One consequence of the added fear about air travel will be that people will switch to the roads, and some of them will die in accidents. In Britain, anyone who decides to drive, rather than fly, between London and Edinburgh will be exposed to greater danger. My half-hour bicycle ride to work and back through London traffic remains far riskier than flying around the world, and I have the scars to prove it. But, as the aviation safety guru Todd Curtis reminded me yesterday: "The average passenger has a level of fear associated with mishaps during air travel that is very high relative to other risks."

Flying is going to get tougher. As measures are taken to cut the chances of future air piracy, passenger numbers will fall and some airlines will fail. Over the past decade, life for the air traveller became implausibly easy. Fares have fallen steadily to the point where a week's work at the average British wage can take you to the other side of the world. Now prices will start to rise, and passengers will find life much less comfortable in many other ways.

Some airlines will look at the record of El Al. The Israeli airline is a prime target for a range of terrorist groups. Though the robust interrogation that each passenger receives before every flight is far from pleasant, El Al takes pride in its high security. It has not suffered a hijacking for 30 years.

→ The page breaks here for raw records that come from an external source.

1. InP:Cd ([Cd] = 1×10¹⁶ cm⁻³, ε = +0.52%): VASP (r2SCAN) binding energy Eb 43.0 meV, root-mean-square radius 2.39 nm, freeze-out temperature 108 K
2. tetragonal GaRu2Ge in P4/mmm: r2SCAN theoretical density 10.59 g cm⁻³, decomposition energy (negative if stable) 8 meV atom⁻¹, cohesive energy (E_coh) 5.11 eV/atom, density of states at the Fermi level 0.46 per eV per atom
3. tetragonal Ag3Te2 in P4/nmm, element: Ag: r2SCAN theoretical energy gap Eg of the silver-filled host 0.00 eV
4. B-doped Mo Σ3(111) grain boundary: PBE work of separation 4.55 J/m^2, segregation energy E_seg -2.60 eV per solute, grain boundary embrittling potency -0.933 eV per solute, segregation energy of the most weakly bound segregant -2.60 eV
5. Ba2HfTiO6 in Fm-3m: HSE06 theoretical band gap Eg 3.99 eV [measured: BaHf0.5Ti0.5O3 (alloy, amorphous): optical gap = 4.6 eV (film, spectroscopic ellipsometry)]
6. monoclinic Mo2Hf3C4 in C2/m: PBEsol theoretical band gap Eg 0.00 eV
7. GaAs: GaAs with 3 As removed, in charge state −1, structure 63fc71: our DFT code (PBEsol) net change in energy since the start -0.08 eV
8. trigonal InBaGeH in P3m1: r2SCAN+rVV10 theoretical band gap Eg 0.00 eV
9. monoclinic Pt2LuBa in P2_1/m: r2SCAN theoretical density 11.72 g cm⁻³, decomposition energy (negative if stable) 45 meV atom⁻¹, cohesive energy (E_coh) 5.52 eV/atom, density of states at the Fermi level 0.46 per eV per atom
10. monoclinic USb2O6 in C2/m: r2SCAN+rVV10 ΔEf -2.29 eV/atom
11. monoclinic ferroelectric tin thiohypodiphosphate: HSE06 theoretical band gap Eg 2.58 eV
12. Y3Ni4Si4 in I4/mmm: r2SCAN net spin moment 0.11 μ_B/atom
13. CsBa2PdH5 in I4/mcm: r2SCAN net spin moment 0.00 μ_B/atom
14. CsCl-type GaRh (210) surface: r2SCAN E_vac − EF 4.59 eV
15. rhombohedral Gd3O4Br in R-3m: a learned potential, on slabs that it relaxed and DFT didn't mean surface energy γ of the equilibrium morphology (slabs relaxed by ML force field, not by DFT) 0.78 J/m^2, area fraction of the dominant facet family in the Wulff shape (MLIP-relaxed slabs, no DFT relaxation) 49 %, Wulff shape flatness (MLIP-relaxed slabs, no DFT relaxation) 1.49, elongation of the equilibrium crystal shape from slabs relaxed with a machine-learned potential rather than DFT 1, Wulff shape sphericity (MLIP-relaxed slabs, no DFT relaxation) 0.87
16. chalcopyrite zinc silicon arsenide: the study of doping limits (r2SCAN, against HSE06's band edges) p-type doping limit above the VBM -0.37 eV, CBM energy minus n-type Fermi-level pinning energy 0.43 eV
17. orthorhombic NaGe2N3 in Cmc2_1: HSE06 theoretical direct gap Eg^dir 0.77 eV
18. HfO2: the (−111) surface of monoclinic HfO2 with 3 O and 2 H added, structure 13740a: our DFT code (PBEsol) net change in energy since the start -1.28 eV
19. orthorhombic ZnCdSrF6 in Cmc2_1: r2SCAN theoretical direct gap Eg^dir 4.63 eV
20. trigonal CuYTe2 in P3m1: r2SCAN+rVV10 mean atomic volume 27.8 Å³/atom
21. hexagonal NaSiBO4 in P6_3: r2SCAN mean atomic volume 10.2 Å³/atom [measured: NaSiBO4 (P21/c): volume = 10.20 Å³/atom (diffraction)]
22. Li3O(OH) in Ima2: rev-vdW-DF2 ΔEf -1.76 eV/atom
23. half-Heusler PdMgSb (110) surface: r2SCAN+rVV10 E_vac − EF 4.51 eV
24. PaRuSi2 in Cmcm, (010) surface: RPBE energy of hydrogen adsorption with the revised Perdew–Burke–Ernzerhof (RPBE) functional -0.15 eV, adsorption energy of CO calculated with the RPBE functional -0.61 eV, energy of adsorption of H minus that of CO using the Hammer–Hansen–Nørskov revised PBE (RPBE) functional 0.46 eV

Before the Berlin Wall came down, it was common practice among Eastern bloc airlines for all the luggage to be laid out on the Tarmac, prior to boarding, for passengers to identify before it would be loaded into the hold. This arrangement could resurface, along with many other precautions – all predicated on the basis that an aggressor wants to live. The destroyers of Pan Am flight 103 took advantage of the lax security that prevailed until December 1988 to plant a bomb aboard the Boeing 747, but were safely on the ground when it exploded over Lockerbie.

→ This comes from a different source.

Computed values

Within G₀W₀@r2SCAN + r2SCAN relaxation energies, carbon replacing hafnium (C_Hf) in hafnium oxide (space group Pca2₁) (remark: the carriers may be the host's own; a charge may not be stable; the host's gap may be too narrow; the carriers probably lie mostly on the host's atoms; not converged with the cell's size; not checked against measurements) is found to have a charge-state transition level (4+/3+) referenced to the VBM of 0.92 eV.

Within DFT-r2SCAN, an O atom (bonded to 1 Al at 1.90 Å, 2 Hf at 2.05 to 2.17 Å and 1 Ti at 2.33 Å; 1.6 Å into the monoclinic HfO2(001) from the electrode's outer plane) in a stack of monoclinic HfO2(001) between Ti3AlC(001) electrodes (remark: one small model of the interface; the stack's own moments are left out) is found to have a Bader atomic charge Q_B(O) in the electronic ground state of -1.55 e and an increase in electron population on the core-hole atom from states within about 1 eV of the Fermi energy of -0.01.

But as Dr Curtis says, "It is very, very difficult to stop a determined hijacker from causing mayhem on an aircraft if that person is willing to die along with the other passengers."

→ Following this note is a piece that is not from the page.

{"formula": "the gas-phase dissociative electron attachment e⁻ + imidazole → C3H3N2 (SMILES C1=CN=C[N]1) + H⁻", "xc": "r²SCAN-D4//ωB97X-D3(BJ)", "remark": "not checked against measurements", "thermodynamic threshold energy at 0 K [eV]": 3.29}
{"formula": "4-atom Ni cluster adsorbed on Si(111) whose top Si atoms each carry one CH3", "case": "most favorable adsorption geometry found, cluster unreacted with the surface", "xc": "rev-vdW-DF2", "remark": "the same calculation in r2SCAN+rVV10 missed its lab check; may include a change of the surface itself; an atom lies within the surface; the flat form isn't level", "formation energy per atom with respect to bulk metal [eV]": 0.87, "energy cost of dividing into two surface-bound clusters with 2 and 2 atoms [eV]": 2.55}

An awful truth exposed by the hijackings on Tuesday is that no technology yet invented can peer into the mind of each passenger. All the security precautions in the world can be rendered powerless if someone is prepared to take their own life along with a plane full of passengers.

The questions routinely asked at check-in – did you pack this bag yourself, has it been with you at all times since then? – have no relevance to a terrorist with a death wish.

THE WORLD'S two biggest airlines have each had two aircraft hijacked and used as missilesagainst two great cities and thousands of innocent people. Inevitably, each of us will reassess the fundamental reasons why we travel. For most, a glib "because I can" will no longer suffice.

At the core, it is a question of how much faith you place in your fellow passenger and the innate goodness of humanity – and how much you value travel. This week America has witnessed unimaginable cruelty and courage, horror and heroism. With every death, the world has been diminished. But Tuesday's tragedy would be amplified still further if it were allowed to crush travellers' spirit of adventure, and the power for good that aviation represents.

Airlines bring people together. That is what they are for. And, as grief resonates around the world, unity is what we need more than ever.